As a freshman in college, I remember being introduced to an organization, Students for Education Reform (SFER, pronounced S-Fer). I instantly signed up because right there, in that moment, I was standing up for what I believed in. I discovered that there was a shocking power in my voice.
With SFER, I became involved in my community. I recall joining SFER and learning about the many obstacles that my community continuously encounters, specifically, the educational system that continues to create inequities and disparities that continue to fail students of color like me. I was overwhelmed by so much information and new knowledge. I was also overwhelmed by this new found sense of agency and purpose. I had found my passion and that was to serve my people and community, for it fulfilled me in ways nothing ever had. Education became, not my ticket out of my neighborhood, but a way to become educated and knowledgeable in order to advocate for the rights of my community.
History of Students Fighting For Better Schools One of the many things I learned as a freshman in college was the amazing mobilization that impacted the way I felt about myself for years to come. I learned about the 1968 East L.A walkouts and I was immediately astonished and empowered by the mobilization of students, Mexican American Chicano/a students! Students who looked like me, students who demanded more Latino teachers—who imperatively became mentors during my high school experience—and administrators; smaller class sizes, better facilities, and the inclusion of Mexican American history in textbooks. As a student, this made all the difference. I didn’t feel alone, I felt like I had a community to fall back on, a community that understood my struggle.
Many will say that the East L.A walkouts had no significant impact for students in communities of color, but on the contrary, although we currently see similar entrenched prejudice in the educational system the East L.A walkouts allowed for students like myself to be empowered, to claim our right to an education, our right to be in certain spaces that were not meant for us and that we are often times not wanted in.
Learning From Our Legends This weekend, the Students for Education Reform regional summit here in Los Angeles, hosted two inspirational individuals took part in the East L.A walkouts and the student struggle for educational equity: Mayor Antonio Villaraigosa and Robert “Bobby” Verdugo. During this past weekend, their presence meant far more to us than what was apparent. Mayor Villaraigosa has constantly advocated and set high expectations accompanied by high support to serve all children despite their background. It was empowering to see him speak about the community he serves so passionately.
He made it clear that the job of the first is not to boast about his/her successes and accomplishments, but to deeply understand that it is important to have others succeeding with you. We have to maintain the door open and pave the way for others coming after us. Of course, his story resonated with so many of us, and personally, his story resonates with mine. I had immediate flashbacks of the inequities I faced and continue to face, the experiences and adversity that made me who I am and the untapped unsuspected strengths I have discovered.
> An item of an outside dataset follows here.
Crystal  Space group  System  Theory  E(ε) − E(0) [meV atom⁻¹]  Average in-plane normal stress (+ tensile, − compressive) [GPa]
Pb1 Si1 Sn2  Pmm2, no. 25  -1.5% biaxial strain in the (001) plane  LAK  3.488  -1.089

Having Robert “Bobby” Verdugo as our second speaker inspired us all to continue to advocate for all students. It reminded us that the current system is not working for students of color. The system is failing us and we are often shamed and rejected for it.
Both speakers were part of the East L.A walkouts and Student Power struggles of the 60’s and 70’s and we were reminded of the importance of having student voices at the forefront of education reform. The East L.A walkouts allowed us to gain a political consciousness and ability to protest for what we believe is our right, for we can no longer be bystanders. It’s learning who we are, its learning who we should be, it’s knowing that the work that we do now will impact children’s lives in a positive way for years to come.
We Are Student Leaders Now & We Must Continue to Organize for Education Justice
As students, we realize that we can advocate for ourselves and surpass any obstacles. We have gained courage and bravery. No matter our path or profession, we will continue to be activists. We are empowered. We have a voice and we are not afraid to use it. Students like myself have found vested interest, dedication, and personal motivation to continue to fight for educational justice. No one can ever invalidate my experiences, look down on me, shame me, or make me feel less than what I am. You can no longer deny my presence and my existence. I am empowered. This is no longer about me. This is about the students who come after me. Brown is beautiful, it’s empowering, it means struggle. I’ve said this before and I will continue to do so: Education is the difference between the life and death of so many students in my community. We are the future leaders, and if I succeed and other students that look like me don’t, where is my true success there?